Hi! My name is Mohamed Abd EL Aziz, and I am a member of the CLR Performance Test team. I am going to write a couple of blog posts about CLR performance characteristics, how we measure code and interesting perf investigations. The tools and techniques that will be presented should help you during your product development and testing phases.
Recently, I have done a perf investigation that revealed interesting interactions between high priority threads and Server GC mode
In this post, I will explain the problem. During the next couple posts I will walk you thought how I carried the investigation, what tools I used, and how you can leverage these tools for similar investigations.
Before going into the problem details, I want to highlight some key characteristics about Server GC mode.

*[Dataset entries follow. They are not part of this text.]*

At the ML-r2SCAN+rVV10 level, R-3m SrCN2(01-12) on Pnma SrCaGe(001) shows a shortest distance across of 2.5 Å.

According to ML-r2SCAN+rVV10, tetragonal niobium phosphide (001) on β′-TaRu (110) has a shortest distance across of 2.6 Å.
ML-DFT-r2SCAN gives YbIr2Al10 (Cmcm) an interband part of Im ε(ω) at a photon energy of 1.25 eV of 33.1.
- Br3H3NY (P-1): ML-HSE06 optical permittivity ε_opt 3.09
- B3GeNa (P-43m): ML-r²SCAN optical permittivity ε_opt 8.0
- O13Te5Tl2 (P-1): ML-HSE06 optical permittivity ε_opt 4.54
- Cd2O16Ta3V3 (Pnnm): ML-HSE06, on the structure from r2SCAN optical permittivity ε_opt 4.35
- Mn2VO4 (C2/c): ML-r2SCAN+U and HSE06 optical permittivity ε_opt 5.06
- GaMo4Se8 (R3m): ML-r²SCAN ε_elec from r2SCAN 12.0
- Al2N7Ta3 (P63mc): ML-r²SCAN ε_elec from r2SCAN 9.0
- Ca2O5Sr3 (P4/nmm): ML-r²SCAN optical permittivity ε_opt 3.52
- Si2ON2 (Aea2): ML-HSE06 optical permittivity ε_opt 3.13
- orthorhombic antiperovskite Ba3OSi: ML-r2SCAN and r2SCAN+rVV10 optical permittivity ε_opt 13.6
- Fe3Ga3O28P8 (P1): ML-r2SCAN+U and HSE06 optical permittivity ε_opt 2.92
- CrMoO6Sr2 (R3m): ML-HSE06 optical permittivity ε_opt 5.87
- AlNbO8TmV (P21): ML-r²SCAN ε_elec from r2SCAN 4.67
- CaLiO6SbSi (P42/n): ML-HSE06, on the structure from r2SCAN optical permittivity ε_opt 3.24
- F4FrTl (Pbcm): ML-HSE06 optical permittivity ε_opt 2.47
- BaAl2O4 (P1): ML-r²SCAN ε_elec from r2SCAN 2.85
- NaSbTe2 (P-3m1): ML-HSE06 optical permittivity ε_opt 13.8
- Ag2K2O6SeTe (P-1): ML-r²SCAN ε_elec from r2SCAN 3.41
- Ra3S8V2 (R-3m): ML-HSE06 optical permittivity ε_opt 5.47
- BaOSb2SrZn2 (P21/m): ML-HSE06 optical permittivity ε_opt 9.1
- Be2CaGa2P4 (P1): ML-r²SCAN ε_elec from r2SCAN 9.8
- Mn3O8Si (P63mc): ML-HSE06 optical permittivity ε_opt 5.94
- Y2PO5 (C2/c): ML-HSE06 optical permittivity ε_opt 3.25
- BiNbO4 (C2221): ML-HSE06 optical permittivity ε_opt 4.93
Task: estimate the ML-HSE06 + spin-orbit coupling result for the HgxCd1−xS (x = 0.5)/InAs1−xPx (x = 0.125) heterojunction, coherently strained to (110)-oriented InP (remark: this method failed a lab check).
Answer: hole barrier from the first layer into the second layer -1.01 eV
At the ML-GW (G0W0 from r2SCAN) level, Sb₄S₅ (P2₁/m) shows an estimated electronic band gap of 1.62 eV.

According to ML-HSE, AgZn₂GaS₄ (I4̄) has an estimated electronic band gap of 2.58 eV.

Correction: the ML-estimated static dielectric constant of Cu3MnNb2O9 is 22.9.

Correction: the ML-estimated band gap of HgOI is 1.96 eV.

Correction: the ML-estimated band gap of Dy4Se3S4 is 1.38 eV.

Correction: the ML-estimated bulk modulus of Zr2V3Co is 130 GPa.

Correction: the ML-estimated thermal conductivity of ZnB2Se4 is 3.58 W/(m K).

Correction: the ML-estimated highest Raman-active frequency of Sr(HO)2 (P-3m1, #164) is 3800 cm-1.

Correction: the ML-estimated highest Raman-active frequency of Ba2CaSO6 is 800 cm-1.

Correction: the ML-estimated room-temperature resistivity of LaAl4AuO2 [R-3m, #166] is 30.9 μΩ cm.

ServerGC mode is designed with scalability in mind. In this mode, the CLR tries to take advantage of every CPU available to your process. The CLR creates a dedicated, hard affintized GC thread for each available logical CPU
Hard affinity is achieved through the SetThreadAffinityMask API. The reason GC threads are hard affinitaized is to avoid thread migration between cores, which could be very expensive on multi-core machines. Avoiding thread migration enhances the throughput of the Server GC.
In ServerGC mode, all GC threads work in parallel during the GC activity to collect the GC heap, however as many parallel algorithms, sometimes there is a need to join all the threads at some safe points to synchronize some state.
If one or more threads don’t reach the safe point for some reason, the other GC threads will wait for them. All the managed threads in the process are suspended waiting for the GC to finish during this time.
Recently, I investigated a customer scenario where a GC thread was holding the rest of GC threads at a safe point. The issue was that one of the GC thread was taking much longer (3-5 seconds) than the other threads to reach the safe point and join with other GC threads. This affected the overall application throughput, and increased the per-request latency. Latency is a VERY important factor for server applications and it was critical to address this problem.
The challenge was to find out what was preventing this thread from joining the other GC threads.
It turned out that a real-time priority thread – sharing the same logical CPU with the affected GC thread – was running for an extended period of time, preventing the GC thread from getting scheduled.
Luckily enough, the real-time priority thread was created from one of the customer’s components, so the customer had control to eliminate the need for this thread.
Setting the high-priority thread back to normal priority allowed the GC thread to get scheduled promptly, eliminating the long latency per request.
The overall latency introduced by GC dropped from 3-5 seconds, to few hundred milliseconds.
Most CPUs in the system were idle during the time the high-priority thread was running, so in theory the OS scheduler could have given more preference to our hard affintized thread over the real-time thread, and schedule the real-time thread on any Idle CPU in the system.
After consulting with the Kernel team, it turns out that this is a known issue in the W2k3 scheduler that could be improved, and in fact, we have made improvements in Win2k8+ OSes. The bad news was the customer was still running Win2k3.
Raising thread priorities to real-time is not recommended, it could have severe effects on the overall system performance, and it has a negative effect on hard-affinitized threads.
Although we have done some scheduler improvement to mitigate this issue on Win2k8+, it is highly recommended not to alter the thread priorities for your application threads.